Saturday, May 9, 2015

on rtfm, from a manual reader

Sometimes you're reading and researching online and you get to a post where someone is asking something very basic, or is very misinformed, and a peanut gallery lurker will inevitably step forward and suggest that the poor sap "read the fucking manual", or rtfm.  When this happens, I cheer - manpages are the bedrock of unix; once you've consumed one, you should be 100% competent in the use of that tool.

But sometimes it doesn't work out like it should.  The ip and sudoers manpages are notorious disasters.  (At one point I remember reading an in-depth writeup about what went wrong with the creation of iproute2, but I can't find it now.  If anyone else has the link, please send it to me!)
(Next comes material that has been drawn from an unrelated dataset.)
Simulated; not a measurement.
{"formula": "Sr2MgNi2", "space_group": "Immm", "property": "Bader charges", "method": {"name": "r²SCAN, with Bader's analysis of the density", "program": "our DFT code", "known_error": "In our tests on over 100 crystals, our DFT code's and VASP's mean charges of an element differed by 0.01 e in the median, and by about 0.3 e at most, in perchlorates, where our DFT code's match a calculation with all the electrons."}, "notes": ["A Bader charge is not an oxidation state: in a salt it's usually smaller, and in an alloy it also counts how the atoms share the space.", "Our own script averages the atoms' charges, and gives any maximum of the density on a bond between two like atoms of a non-metal or metalloid to those atoms.", "Electrons between the atoms, as in an electride, count as an atom's unless the density has a maximum there."], "structure": {"cell": {"a": 4.303, "b": 5.867, "c": 9.541}, "sites": [["Sr", "4i", 0, 0, 0.3002], ["Mg", "2b", 0, 0.5, 0.5], ["Ni", "4g", 0, 0.2974, 0]], "relaxed_in": "r²SCAN", "starting_structure": "a calculated one from the Alexandria database"}, "values": {"mean_charges_e": {"Sr": 1.17, "Mg": 0.91, "Ni": -1.63}, "mean_basin_volumes_Å3": {"Sr": 21.4, "Mg": 14.9, "Ni": 31.4}}, "ground_state": {"method": "r²SCAN", "program": "our DFT code", "energy_above_hull_meV_per_atom": 141, "magnetic_order": "none"}, "run_times": {"this_property": ["Our DFT code, r²SCAN single point with Bader charges (5 atoms, 800 k-points): 26 s on 4 vCPUs (Intel Xeon)."]}}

Despite some gripes I have with the command interface - the primary operations are too dangerous, so there should be no short options - mdadm has a decent manpage.  But today I came across an insane, inscrutable gem:

These same layouts are available for RAID6.  There are also  4  layouts  that  will provide  an  intermediate stage for converting between RAID5 and RAID6.  These provide a layout which is identical to the corresponding RAID5 layout on the first N-1 devices,  and has the 'Q' syndrome (the second 'parity' block used by RAID6) on the last device.  These layouts are: left-symmetric-6, right-symmetric-6, left-asymmetric-6, right-asymmetric-6, and parity-first-6.


What is the "Q" syndrome??  What does it all mean??  Google came up empty.  The world may never know.